Even for as cool as I thought this all was, the crying started when all the good stuff bubbled over just a few minutes later. For some reason, the pastor felt compelled to share a story about a man saving a father and daughter from a burning car. Not that the story wouldn't have been touching enough, but the main characters were three people in the church who I know to be exceptional men and women. As I teared up a little over the amazing details of this story (a story for another day), the woman beside me, a person I don't know, decided to be comforting and put her arm around me. Now, people my age seem to be remiss to share "mushy" feelings with others their age, but she leaned over anyways and said, "I can't let you leave today without telling you that you are fearfully and wonderfully made." Here's where I lost it for real, because for a good portion of my time at work over the last month, I have been wondering why I was even here. In my mind, I wasn't as smart as one, as kind as another, not as analytical as I could be.
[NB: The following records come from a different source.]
Q: What does ML-DFT (r2SCAN) give for rhombohedral Gd₆TeN₁₂ (space group R-3)?
A: The me* (∥ ab) is 1.3 m_e.

Task: estimate the ML-r²SCAN+U result for rhombohedral CCrTi(PO₄)₃ (space group R3c).
Answer: me* (∥ ab) 20 m_e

## Pd4MnRu3 [I4/mmm]
ML-r²SCAN results
ħω_p: 3.9 eV

## La6Cu2In7 [C2/m]
ML-r²SCAN results
ħω_p: 2.2 eV

## AcTa8AlPtW [P213]
ML-r²SCAN results
ħω_p: 2.5 eV

## La3Ag6In5 [Immm]
ML-r²SCAN results
ħω_p: 3.2 eV

## Y3Ta2NbC6 [Pnma]
ML-r²SCAN results
ħω_p: 2.5 eV

## La2Pd4GaSn3 [P-4m2]
ML-r²SCAN results
ħω_p: 4.3 eV

## Sc3CuIn2 [P4/mmm]
ML-r²SCAN results
ħω_p: 3.5 eV

## SrGa2Al2 [P4/nmm]
ML-r²SCAN results
ħω_p: 4.5 eV

## Rh2ZrGa [Fm-3m]
ML-r²SCAN results
ħω_p: 4.2 eV

## Pd8Zn2In [I-4m2]
ML-r²SCAN results
ħω_p: 4.2 eV

## Zn2In5 [C2/c]
ML-r²SCAN results
ħω_p: 7.3 eV

## Zr12Zn3In [P4/mmm]
ML-r²SCAN results
ħω_p: 3.1 eV

## Sc2Cr6As3P3 [P63mc]
ML-r2SCAN+rVV10 results
ħω_p: 1.3 eV

## AlCu5AgTe6Pt2 [Cmmm]
ML-r²SCAN results
ħω_p: 2.8 eV

## Fe2Au5 [P-3m1]
ML-r²SCAN results
ħω_p: 5.4 eV

## Y3Mg3Au2Zn [P-62m]
ML-r²SCAN results
ħω_p: 3.8 eV

## La3SnN [Pm-3m]
ML-r2SCAN+rVV10 results
ħω_p: 4.1 eV

## Ba3SrMg3 [Cmmm]
ML-r²SCAN results
ħω_p: 2.3 eV

## SrNiCuAl5 [Imm2]
ML-r²SCAN results
ħω_p: 5.1 eV

## MgBe9Bi6P14 [Pm]
ML-r2SCAN+rVV10 results
ħω_p: 2.1 eV

## LaScSiS [Cmcm]
ML-r²SCAN results
ħω_p: 2.7 eV

## SrMn3Cr4O12 [Im-3]
ML-r2SCAN+U results
ħω_p: 1.2 eV

## RbAg4Cd8 [I4/mmm]
ML-r²SCAN results
ħω_p: 5.3 eV

## SrPtZn2 [Cmcm]
ML-r²SCAN results
ħω_p: 4.5 eV

## Zr8In2Ag5PdAu [I4/mmm]
ML-r²SCAN results
ħω_p: 3.4 eV

## La3PdAu3 [Imm2]
ML-r²SCAN results
ħω_p: 3.3 eV

## CaAg2Sn3 [Immm]
ML-r²SCAN results
ħω_p: 4.5 eV

## MgInCo14Ni12 [P2]
ML-r²SCAN results
ħω_p: 4.8 eV

## V4Re7Si6 [Im-3m]
ML-r²SCAN results
ħω_p: 2.3 eV

## Fe3Y4Rh [C2/m]
ML-r²SCAN results
ħω_p: 2.1 eV

## MnGeTe3 [C2/m]
ML-r²SCAN results
plasma energy ħω_p (r2SCAN): 1.9 eV

## Y6Pt2Si [P-62m]
ML-r²SCAN results
ħω_p: 2.1 eV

But here I was, with a total stranger speaking words that had to have come from God, telling me that even when I don't feel like it, I do possess the special gifts that allow me to not only operate successfully in my current capacity at WIC, but also to be a person with a purpose in my day-to-day life.
If this were a one-time occasion, I'd probably be happy. I'd be spiritually full for a long time. But this isn't an unusual occurrence (save tears) since I've been at Crossroads. Long before I moved down here, I prayed that I would find out where I needed to go in life. South Carolina seemed like the place to me and I always said it was because I liked the scenery, I liked the weather, just because, etc. But today, even with the work experience I've gained and the new friendships I've made, I would say with certainty that one of the reasons everything has aligned to bring me to Summerville, SC was so that I would be brought to Crossroads- to meet some incredible people at an incredible place in history. I've been trying to finish this paragraph for the last half an hour now, and it's ridiculously hard to find the words to describe the depths of my feelings for this place.
Enough mushy time! I'm probably breaking rules by writing this at work, but this is my time waster in between clients. I probably need to be dry-eyed when my co-worker comes around with my chart, so I'm going to take this chance to say adios, before I get happy tears again. Have a wonderful day!